Tail fins add weight and no volume obviously. The drag part is probably minimal.
Aerodynamics for mpgs is not that much of a thing any more really, but weight is. Cars are all pretty aerodynamic now, 0.30 is common.
Cleaning up the underside of the car is important, as well as keeping air out from underneath. And since a lot of cars can exceed 140 mph today, there is emphasis on downforce at speed which causes drag.
The Pinto and Vega weren't crappy general designs but their execution was awful. Car makers discovered you don't save much money just by making a car smaller, you still have the labor costs, all you save is on some steel and glass. Had they made those cars basically smaller versions of larger cars in effect they would have cost nearly as much.

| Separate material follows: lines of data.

Crystal & Case & Functional & Remark & Result \\
\hline
interstitial Cl in amorphous InGaZnO4 & at a site where it rests at charge -1 as a chloride ion, with Cl bonded to Ga at 2.59 Å, Zn at 2.60 Å, In at 2.65 Å, In at 2.86 Å, Fermi level at the conduction band minimum, against ½Cl2 & HISS & a learned potential made the glass; not checked against measurements; one site in one model & formation energy (charge -1) 0.01 eV \\
Ru(acac)(CO) adsorbed on Ru(10-15) & acac: acetylacetonate & optB88-vdW//rev-vdW-DF2 & the same calculation in rev-vdW-DF2 missed its lab check & formation energy (against Ru(s), CH4(g), H2O(g) and H2(g)) 3.92 eV \\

Ga1 Ru1 Y1 [P-6m2, #187] was studied in vdW-DF2, where its electronic density of states near the Fermi level (within about 0.2 eV) equals 0.762 states/eV per atom and its average v_F equals 4.357 10⁵ m/s.
N1 Ni8 [Fm-3m, #225] was studied in HSE06, where its electronic density of states near the Fermi level (within about 0.2 eV) equals 0.375 states/eV per atom, its spin polarisation near the Fermi level equals -59.18 % and its highest spin magnetic moment among all atomic sites equals 0.859 Bohr magnetons.
Within N12, Ag1 Al2 Y1 Zn1 [I4mm, #107] is found to have an electronic density of states near the Fermi level (within about 0.2 eV) of 0.435 states/eV per atom.
Ag2 Ca1 Zr2 [I4/mmm, #139] was studied in LDA, where its electronic density of states near the Fermi level (within about 0.2 eV) equals 1.011 states/eV per atom.
Within HISS, Au1 Ca2 Co3 [R-3m, #166] (-1% biaxial strain parallel to (10-10)) is found to have an electronic density of states near the Fermi level (within about 0.2 eV) of 0.277 states/eV per atom, a spin polarisation near the Fermi level of 6.01 % and a highest spin magnetic moment among all atomic sites of 1.924 Bohr magnetons.
Al1 In1 N1 Sb1 [P3m1, #156] was studied in r²SCAN+SOC (remark: doubtful), where its electronic density of states near the Fermi level (within about 0.2 eV) equals 0.148 states/eV per atom.
Pt1 Sr1 Zn1 [P-6m2, #187] was studied in PBEsol, where its electronic density of states near the Fermi level (within about 0.2 eV) equals 0.383 states/eV per atom, its isotropic shear modulus μ (Hill approximation) equals 24.25 GPa, its E_Hill equals 64.80 GPa, its C11 equals 124.4 GPa, its C12 equals 84.00 GPa and its C13 equals 40.99 GPa.
Within HISS, Ru3 V1 [Pm-3m, #221] is found to have an electronic density of states near the Fermi level (within about 0.2 eV) of 0.798 states/eV per atom, an average v_F of 6.151 10⁵ m/s, an isotropic shear modulus μ (Hill approximation) of 165.2 GPa, an E_Hill of 426.6 GPa, a C11 of 490.2 GPa and a C12 of 265.8 GPa.
Within r2SCAN, Au1 Ge2 Ni1 Y1 [I-4m2, #119] (at the lattice parameters of YCuNiGe2) is found to have an electronic density of states near the Fermi level (within about 0.2 eV) of 0.358 states/eV per atom, an intraband plasma frequency ω_p (isotropic average) of 5.223 eV, a Drude ħω_p (ab-plane component) of 4.633 eV, an unscreened plasma frequency along c of 6.238 eV, a direction-averaged ρλ of 12.83 10⁻¹⁶ Ω m² and a ρλ perpendicular to the c-axis of 15.83 10⁻¹⁶ Ω m².
Ga5 Pd1 Sc3 [P-62m, #189] was studied in HISS+SOC, where its electronic density of states near the Fermi level (within about 0.2 eV) equals 0.181 states/eV per atom.
Within mBEEF, Ti3NiPd2Ge3 [Amm2] (+4.5% uniaxial strain along [100]) is found to have an electronic density of states near the Fermi level (within about 0.2 eV) of 0.557 states/eV per atom, a strain-induced change in total energy of 14.98 meV atom⁻¹ and a σ (uniaxial, tension positive) of 7.072 GPa.
Ag3 La2 Pt4 Zn1 [C222, #21] (-1% biaxial strain parallel to (100)) was studied in r²SCAN+SOC, where its electronic density of states near the Fermi level (within about 0.2 eV) equals 0.364 states/eV per atom, its strain-induced change in total energy equals 2.313 meV atom⁻¹ and its average in-plane stress (tensile positive) equals -1.678 GPa.
Fe1 O1 Sc3 [Pm-3m, #221] was studied in AM05, where its electronic density of states near the Fermi level (within about 0.2 eV) equals 1.213 states/eV per atom, its spin polarisation near the Fermi level equals 16.23 % and its highest spin magnetic moment among all atomic sites equals 2.330 Bohr magnetons.
Within rSCAN, Ag1 Mg1 Ru1 Zr1 [P4mm, #99] (at the lattice parameters of MgZrRuRh) is found to have an electronic density of states near the Fermi level (within about 0.2 eV) of 0.543 states/eV per atom and an average v_F of 3.963 10⁵ m/s.
Within AM05, copper (-2% uniaxial strain parallel to [001]) is found to have an electronic density of states near the Fermi level (within about 0.2 eV) of 0.295 states/eV per atom, an average v_F of 11.00 10⁵ m/s, an intraband plasma frequency ω_p (isotropic average) of 9.145 eV, a Drude ħω_p (ab-plane component) of 9.158 eV, an unscreened plasma frequency along c of 9.119 eV and a direction-averaged ρλ of 6.506 10⁻¹⁶ Ω m². When unstrained Cu (Fm-3m) is measured, the plasma energy is 9.3 eV (bulk), the plasma energy is 8.8 eV (Drude fit to optical data) and the plasma energy is 9 eV (approximate, Drude plasma energy).
Within LDA, YZrF6 [Fm-3m] (+1% uniaxial strain along [110]) is found to have an electronic density of states near the Fermi level (within about 0.2 eV) of 0.878 states/eV per atom.
Within AM05, In2 Ni1 Pd3 [P-3m1, #164] (at the lattice parameters of NiCu3In2) is found to have an electronic density of states near the Fermi level (within about 0.2 eV) of 0.372 states/eV per atom.
Ag1 Mg1 Sr2 [P4/mmm, #123] (at the lattice parameters of Sr2AgZn) was studied in HSE06, where its electronic density of states near the Fermi level (within about 0.2 eV) equals 0.679 states/eV per atom.
Within HSE06, Al4 Sr1 Zn3 [P4/mmm, #123] is found to have an electronic density of states near the Fermi level (within about 0.2 eV) of 0.308 states/eV per atom.
Within SG4, Mo1 Ta1 Ti1 W1 [Cmm2, #35] is found to have an electronic density of states near the Fermi level (within about 0.2 eV) of 1.108 states/eV per atom, an average v_F of 3.753 10⁵ m/s, an intraband plasma frequency ω_p (isotropic average) of 6.416 eV and a direction-averaged ρλ of 6.521 10⁻¹⁶ Ω m².
Within AM05+SOC, Al1 Mn1 Ni1 W1 [F-43m, #216] is found to have an electronic density of states near the Fermi level (within about 0.2 eV) of 1.167 states/eV per atom.
Hf1 Ni1 [P4/nmm, #129] was studied in r2SCAN, where its electronic density of states near the Fermi level (within about 0.2 eV) equals 1.133 states/eV per atom and its average v_F equals 2.055 10⁵ m/s.
Within mBEEF, Ga2 Pd1 Pt1 Zr2 [P-6m2, #187] is found to have an electronic density of states near the Fermi level (within about 0.2 eV) of 0.551 states/eV per atom.
Within SCAN, Ru2 V1 Zn1 [P4/mmm, #123] is found to have an electronic density of states near the Fermi level (within about 0.2 eV) of 0.627 states/eV per atom and an average v_F of 3.777 10⁵ m/s.
Within r2SCAN, LaZnSi [P-6m2] is found to have an electronic density of states near the Fermi level (within about 0.2 eV) of 0.676 states/eV per atom and an average v_F of 3.395 10⁵ m/s.
Within r2SCAN, Hf1 Ir1 Sn1 [F-43m, #216] is found to have an electronic density of states near the Fermi level (within about 0.2 eV) of 1.200 states/eV per atom, an average v_F of 2.848 10⁵ m/s, an isotropic shear modulus μ (Hill approximation) of 49.29 GPa, an E_Hill of 134.2 GPa, a C11 of 237.7 GPa and a C12 of 122.0 GPa.
Co1 In2 Ir3 Zr2 [C222, #21] (+3% biaxial strain parallel to (010)) was studied in mBEEF, where its electronic density of states near the Fermi level (within about 0.2 eV) equals 0.283 states/eV per atom, its spin polarisation near the Fermi level equals 48.33 % and its highest spin magnetic moment among all atomic sites equals 1.609 Bohr magnetons.
Au1 Ga1 [P2_1/m, #11] (at the lattice parameters of AuSn) was studied in MS0, where its electronic density of states near the Fermi level (within about 0.2 eV) equals 0.335 states/eV per atom and its average v_F equals 9.654 10⁵ m/s.
Within HISS, Al2 Ti1 [P6_222, #180] (at the lattice parameters of TiSi2) is found to have an electronic density of states near the Fermi level (within about 0.2 eV) of 0.597 states/eV per atom.
Within r²SCAN+SOC, Hf2 Sn1 [P6_3/mmc, #194] (remark: doubtful) is found to have an electronic density of states near the Fermi level (within about 0.2 eV) of 0.379 states/eV per atom.
Within HSE06, Au1 In2 Pd1 [P-3m1, #164] (under biaxial strain of +3% in the (0001) plane, other dimensions fixed) is found to have an electronic density of states near the Fermi level (within about 0.2 eV) of 0.367 states/eV per atom, an average v_F of 10.36 10⁵ m/s, a strain-induced change in total energy of 20.11 meV atom⁻¹ and an average in-plane stress (tensile positive) of 4.694 GPa.
Within LDA (VWN), molybdenum mononitride [P6_3/mmc, #194] (+0.5% uniaxial strain parallel to [0001]) is found to have an electronic density of states near the Fermi level (within about 0.2 eV) of 0.389 states/eV per atom.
{"compound": "C2H2 on the mixed hafnium/nitrogen-terminated HfN (100) surface", "method": "RPBE//rev-vdW-DF2", "remark": "the same calculation in rev-vdW-DF2 missed its lab check; the program warned about an electronic state", "adsorption energy (negative if bound) [eV]": -1.44, "formation energy (against CH4(g) and H2(g)) [eV]": 3.09}
{"compound": "antipolar orthorhombic (Pbca) HfO2 with Co on 9.38% of the cation sites and compensating vacancies on 4.69% of the O sites", "system": "stress-free, one quasi-random Hf29Co3O61 cell", "method": "r²SCAN+rVV10", "effective coordination number of Co": 5.1, "mean bond length of Co [Å]": 2.078, "effective coordination number of Hf": 6.6, "mean bond length of Hf [Å]": 2.124, "effective coordination number of O": 3.4, "mean bond length of O [Å]": 2.122}
{"compound": "Mo(110) with adsorbed MoOCl3", "method": "detailed balance with unit sticking on RPBE//rev-vdW-DF2", "remark": "the same calculation in rev-vdW-DF2 missed its lab check on binding energies; some starts fell apart, so it may be short-lived", "log10 of the desorption rate constant in s⁻¹ (200 °C)": -13.8, "log10 of the desorption rate constant in s⁻¹ (300 °C)": -8.1, "log10 of the desorption rate constant in s⁻¹ (400 °C)": -4.1}
{"compound": "monoclinic HfO2", "system": "C-Ti pair (CO–TiHf), in its lowest form at each charge", "method": "hybrid DFT (HSE06)", "remark": "its two charges lie on unlike sites or axes; not checked against measurements", "transition level above valence band (+2/-2) [eV]": 3.20, "pressure coefficient of the transition level's height above the valence band (+2/-2) [meV/GPa]": 7, "pressure coefficient of the transition level's depth below the conduction band (+2/-2) [meV/GPa]": -7}
{"compound": "amorphous Ga2O3", "system": "O atom (neighbours Ga at 1.78 Å (which has 4 O), Ga at 1.89 Å (4 O), Ga at 1.91 Å (4 O); 2.06 Å from the defect) at an O vacancy (charge +1; the missing O was bonded to 3 Ga; nearest metals Ga at 1.7 Å, Ga at 1.7 Å, Ga at 2.5 Å, Ga at 3.1 Å and Ga at 3.1 Å)", "method": "DFT (r2SCAN)", "remark": "not checked against measurements; a learned potential made the glass; this form is never the stable one in HSE06", "isotropic ¹⁷O hyperfine coupling [MHz]": -65.0, "principal ¹⁷O hyperfine value (smallest in size) [MHz]": -55.0, "principal ¹⁷O hyperfine value (middle in size) [MHz]": -55.2, "principal ¹⁷O hyperfine value (largest in size) [MHz]": -84.7}
{"formula": "LiGaSi2O6 clinopyroxene", "sg": "C2/c, no. 15", "case": "oxygen-site fluorine (F_O), site 8f at 0.13 0.26 0.67", "xc": "r2SCAN with HSE06 band edges", "remark": "The perfect crystal gains by a distortion that a defect or a carrier set off in another calculation, so it is probably unstable at 0 K, and these numbers are for the undistorted form", "unpaired electrons (charge +1)": 0.00, "unpaired electrons (charge 0)": 1, "unpaired electrons (charge -1)": 0.00}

Simulation summary

MgHf2Ir3 (space group P4/mmm), (101) surface, 12.0 Å film by HSE06 (remark: doubtful: it includes the strain energy of another functional's geometry) -> surface energy 2.4 J/m²
MgRh$_2$Si (space group Fm-3m) by r2SCAN -> lattice constant a 5.951 Å, density 8.138 g/cm³, mean distance to the nearest neighbour 2.577 Å, mean distance from Si to its 8 nearest neighbours 2.577 Å
Fe2TmSi2 (space group I4/mmm) by HSE06 -> net moment 0.8 μB per atom
WSTe (space group Pm), two-dimensional crystal, 1 monolayer by rVV10 -> mean electron mass 0.40 electron masses
WRh3 (space group I4/mmm) by PBEsol -> elastic constant C33 481.7 GPa, elastic constant C44 209.7 GPa, Poisson's ratio (Hill average) 0.272, longitudinal speed of sound in a polycrystal 6.088 km/s, transverse speed of sound in a polycrystal 3.409 km/s, elastic Debye temperature 469.7 K
Sc5Bi4Se (space group I4/mmm), (100) surface, 8.3 Å film by HSE06 -> calculated band gap 0.0 eV
ordered Ga$_{0.5}$Al$_{0.5}$Te$_{0.5}$S$_{0.5}$ (space group P3m1), Bi$_{Te}$ defect, sublattice concentration 1/9 by BEEF-vdW -> substitution energy 1.4 eV
LaCoN$_3$ (space group C2/m), (010)-oriented surface, 6.0 Å thin film by r2SCAN -> surface energy 0.9 J/m²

Simulation summary

## S$_2$Sc$_3$Si (space group Immm)
DFT (r2SCAN) results
plasma frequency: 4.2 eV
rms electron speed at E$_F$: 0.66 ×10⁶ m/s
Fermi-level density of states g(E$_F$) summed over spin: 0.29 per eV per atom
electron–phonon coupling constant λ: 0.23
electron–phonon transport coupling constant λ$_{tr}$: 0.28
λ$_{tr}$-weighted median phonon energy: 27 meV

## A15 Mo3Pt (space group Pm-3n)
PBEsol + SOC results
plasma frequency: 4.6 eV
rms electron speed at E$_F$: 0.35 ×10⁶ m/s
logarithmic moment ω$_{ln}$ of the Eliashberg function: 12 meV
ħω̄_2: 16 meV
product λ⟨ω²⟩ of electron-phonon coupling strength and mean-square phonon energy: 270 meV²
λ-weighted median phonon energy: 12 meV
PET-MAD-S 1.6 (machine-learned potential) gives Na3LiNb4O12 (space group C2) (-1.5% biaxial strain in the (001) plane) a cell volume per atom of 13.1 Å³/atom. rVV10 gives alpha-GeSe (ε_biax = +1% in the (100) plane) an E(ε) − E(0) of 1.313 meV/atom and a mean biaxial stress (tension positive) of 0.811 GPa.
* Sn-O bond-breaking step in wet etching of a tin-oxo resist by aqueous NH3 (cluster model Sn(CH3)(OH)2-OSn(OH)2CH3), microsolvated by 3 extra waters, 1 mol/L etchant, metal binds the entering ligand first: ωB97M-V/SMD//B3LYP-D4 (remark: this method missed its lab check; includes the metal's uptake of water; the metal may hold too few waters; forms with a further bridge, which can be much lower, were left out) E_elec(RC) rel. to isolated reactants -75.4 kJ/mol, TS1 electronic energy relative to the free reactants (Sn-N bond forms) -52.9 kJ/mol, electronic energy ΔE of intermediate 1 (bond unbroken, new ligand other than H₂O on the metal centre) with respect to the free reactants -92.3 kJ/mol, relative electronic energy of TS2 (2 H transfers, separated reactants as zero) -52.1 kJ/mol, ΔE_el of INT2 vs. separated reactants (scissile bond intact, new non-aqua ligand on the metal) -99.5 kJ/mol, electronic energy of TS3 (Sn-O bond cleavage) relative to the separated reactants -76.3 kJ/mol
* aqueous-phase Ge-H cleavage reaction between HF and the GeH(SiH3)F-H cluster representing SiGe, 3 additional explicit water molecules, 1 M etchant, associative mechanism: ωB97M-V/SMD//B3LYP-D4 (remark: this method missed its lab check) E_elec(RC) rel. to isolated reactants -26.1 kJ/mol, electronic energy of TS1 (Ge–F bond formation and 2 H transfers) relative to the separated reactants -11.0 kJ/mol, electronic energy ΔE of the addition intermediate referenced to the free reactants -11.3 kJ/mol, electronic energy of the second transition state relative to the separated reactants (Ge-H breaks and 2 H transfers) 85.3 kJ/mol, E_el(product complex) − E_el(separated reactants) -34.6 kJ/mol
* HF2⁻-induced Si–O scission of Si(NH2)3-OSiH3 (SiON cluster model) in water, 3 additional explicit water molecules, 1 M etchant, associative mechanism: ωB97M-V/SMD//B3LYP-D4 (remark: this method missed its lab check) E_elec(RC) rel. to isolated reactants -45.9 kJ/mol, TS1 electronic energy relative to the free reactants (Si-F bond forms) -33.2 kJ/mol, electronic energy change from the separated reactants to the first intermediate (adduct) -110.3 kJ/mol, relative electronic energy of TS2 (2 H transfers, separated reactants as zero) -19.5 kJ/mol, E_el(INT2, adduct) − E_el(separated reactants) -32.2 kJ/mol, E_el(TS3, Si–O breaking and H transfer) − E_el(separated reactants) -28.6 kJ/mol
* the aqueous cleavage of the Si-N bond of SiF3-N(SiH3)2 (a cluster model of silicon nitride) by HF with acetic acid, 3 further explicit waters, etchant at 1 mol/L, its parts already together, associative path: ωB97M-V/SMD//B3LYP-D4 (remark: this method missed its lab check) E_elec(RC) rel. to isolated reactants -36.3 kJ/mol, TS1 electronic energy relative to infinitely separated reactants (Si-F bond forming, H transferring) -28.2 kJ/mol, electronic energy change from the separated reactants to the first intermediate (adduct) -82.4 kJ/mol, E_el(TS2, H transfer) − E_el(separated reactants) -36.4 kJ/mol, E_el(INT2, adduct) − E_el(separated reactants) -65.3 kJ/mol, TS3 electronic energy referenced to the free reactants (Si-O bond-forming step) -59.4 kJ/mol
* aqueous cleavage of the Si-O bond of Si(OH)3-OH by HF2⁻ with NH4⁺, associative mechanism, 3 additional explicit waters, preformed etchant complex at 1 mol/L: ωB97M-V/SMD//B3LYP-D4 (remark: this method missed its lab check) E_elec(RC) rel. to isolated reactants -53.7 kJ/mol, TS1 electronic energy relative to infinitely separated reactants (Si-F bond forming, H transferring) -15.2 kJ/mol, electronic energy change from the separated reactants to the first intermediate (adduct) -39.2 kJ/mol, E_el(TS2, H transfer) − E_el(separated reactants) -33.0 kJ/mol, E_el(INT2, adduct) − E_el(separated reactants) -50.2 kJ/mol, electronic energy of TS3 (Si-O bond cleavage) relative to the separated reactants -47.6 kJ/mol
* aqueous Si-N scission with OH⁻ as the etching species (Si(CH3)(NH2)2-NHSiH3 cluster for SiCN), 3 additional explicit water molecules, 1 M etchant, associative mechanism: ωB97M-V/SMD//B3LYP-D4 (remark: this method missed its lab check) E_elec(RC) rel. to isolated reactants -37.3 kJ/mol, TS1 electronic energy relative to the free reactants (Si-O bond forms) -6.7 kJ/mol, electronic energy ΔE of the addition intermediate referenced to the free reactants -33.5 kJ/mol, electronic energy of TS2 (Si-N bond cleavage and H transfer) relative to the separated reactants 0.6 kJ/mol, E_el(product complex) − E_el(separated reactants) -86.6 kJ/mol
* aqueous oxidation of the Si-H bond of Si(OSiH3)3-H (a cluster model of silicon's native oxide) by H2O2 with HCl, 3 additional explicit water molecules, 1 M preassociated etchant, stepwise oxidation: ωB97M-V/SMD//B3LYP-D4 (remark: this method missed its lab check) E_elec(RC) rel. to isolated reactants -25.2 kJ/mol, TS1 electronic energy relative to infinitely separated reactants (Si-O bond forming, H transferring) 26.5 kJ/mol, electronic energy ΔE of the addition intermediate referenced to the free reactants 24.6 kJ/mol, electronic energy of the second transition state relative to the separated reactants (H-O forms, Si-H breaks and O-O breaks) 65.5 kJ/mol, E_el(product complex) − E_el(separated reactants) -503.5 kJ/mol
* aqueous acid attack by H3O⁺ on cluster-modeled Al2O3 (Al(OH)2(H2O)-OAl(OH)2(H2O)) with hydrolytic Al-O bond rupture, microsolvated by 3 additional H2O, c(etchant) = 1 mol/L, bond hydrolysis: ωB97M-V/SMD//B3LYP-D4 (remark: this method missed its lab check; includes the metal's uptake of water; the metal may hold too few waters; forms with a further bridge, which can be much lower, were left out) E_elec(RC) rel. to isolated reactants -129.9 kJ/mol, classical barrier height for Al–O bond rupture relative to separated reactants -86.1 kJ/mol, E_el(product complex) − E_el(separated reactants) -103.0 kJ/mol
* aqueous-phase hydrolysis of the Si-O linkage by water in the Si(OH)3-OSi(OH)F2 cluster representing SiO2, associative mechanism, in pure water, 3 extra water molecules treated explicitly: ωB97M-V/SMD//B3LYP-D4 (remark: this method missed its lab check) E_elec(RC) rel. to isolated reactants -58.2 kJ/mol, electronic energy of TS1 (Si–O bond formation and 2 H transfers) relative to the separated reactants 2.4 kJ/mol, electronic energy ΔE of the addition intermediate referenced to the free reactants -6.9 kJ/mol, electronic energy of TS2 (Si-O bond cleavage and H transfer) relative to the separated reactants 11.2 kJ/mol, E_el(product complex) − E_el(separated reactants) -44.4 kJ/mol
* the aqueous cleavage of the Si-N bond of Si(OSiH3)(NH2)2-NHSiH3 (a cluster model of silicon oxynitride) by water, 3 further explicit waters, in pure water, associative path: ωB97M-V/SMD//B3LYP-D4 (remark: this method missed its lab check) E_elec(RC) rel. to isolated reactants -38.0 kJ/mol, TS1 electronic energy relative to the free reactants (Si-O bond forms) 33.4 kJ/mol, electronic energy change from the separated reactants to the first intermediate (adduct) -77.3 kJ/mol, E_el(TS2, H transfer) − E_el(separated reactants) -23.8 kJ/mol, E_el(INT2, adduct) − E_el(separated reactants) -30.1 kJ/mol, ΔE_el of the H-transfer transition state TS3 vs. separated reactants -25.0 kJ/mol
* Si-Si bond breaking by HF in the presence of H3O⁺ in water for silicon modeled as a SiH2(SiH3)-SiH3 cluster, direct mechanism with no adduct intermediate, 3 additional explicit waters, preformed etchant complex at 1 mol/L: ωB97M-V/SMD//B3LYP-D4 (remark: this method missed its lab check) E_elec(RC) rel. to isolated reactants -19.2 kJ/mol, electronic energy of the transition state relative to the separated reactants (Si-F forms, Si-Si breaks and 3 H transfers) 77.7 kJ/mol, E_el(product complex) − E_el(separated reactants) -98.2 kJ/mol
* aqueous cleavage of the Ge-Ge bond of GeH2(GeH3)-GeH3 (a cluster model of germanium) by HF with HCl, direct mechanism with no adduct intermediate, 3 additional explicit waters, preformed etchant complex at 1 mol/L: ωB97M-V/SMD//B3LYP-D4 (remark: this method missed its lab check) E_elec(RC) rel. to isolated reactants -29.7 kJ/mol, electronic energy of the transition state relative to the separated reactants (Ge-F forms, Ge-Ge breaks and 2 H transfers) 118.1 kJ/mol, E_el(product complex) − E_el(separated reactants) -25.4 kJ/mol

Then they discovered that making a car smaller didn't always mean a lot better mpgs in the real world. My first wife brought a Chevy Chevette with her, a new one, and it was hard pressed to get 26 mpg highway. It was an automatic, and horrible.It had the two barrel carb on it. That was a bad car, rear wheel drive, and not much room.
The Pinto and Vega made an interesting study in contrasts.
The Pinto was like a small version of a big, standard car. Cast-iron straight-4 (rather than V-8), smaller transmission, the same layout in just about every way, but smaller. My sister had a Pinto wagon with wood-grain vinyl on the sides. "Pinto Squire," I think it was called. She loved it, and it drove pretty well. IMO, the only thing wrong with the Pinto was the unsafe mounting of the gas tank. Of course, that was a very serious flaw which Ford could have fixed rather than deciding that it was cheaper just the pay the damages in the inevitable lawsuits.
The Vega was an attempt to really make something new. Aluminum-block engine, rack-and-pinion steering, some performance aspirations. And it was a piece of crap. The aluminum-block engine, oddly, had a cast-iron head. It was a very fragile engine, overheated, sprang leaks, etc. It was later replaced with a cast-iron engine. Chevy had a rep back then of letting their customers do the development work, so that by about the 3rd (and often final) year of a body style, everything would work pretty well. That didn't work with the Vega. By the time it got sorted out, its image was fatally damaged.
The was a high-performance Vega, the Cosworth Vega, introduced in 1975, the 6th year of production. It was too little, too late.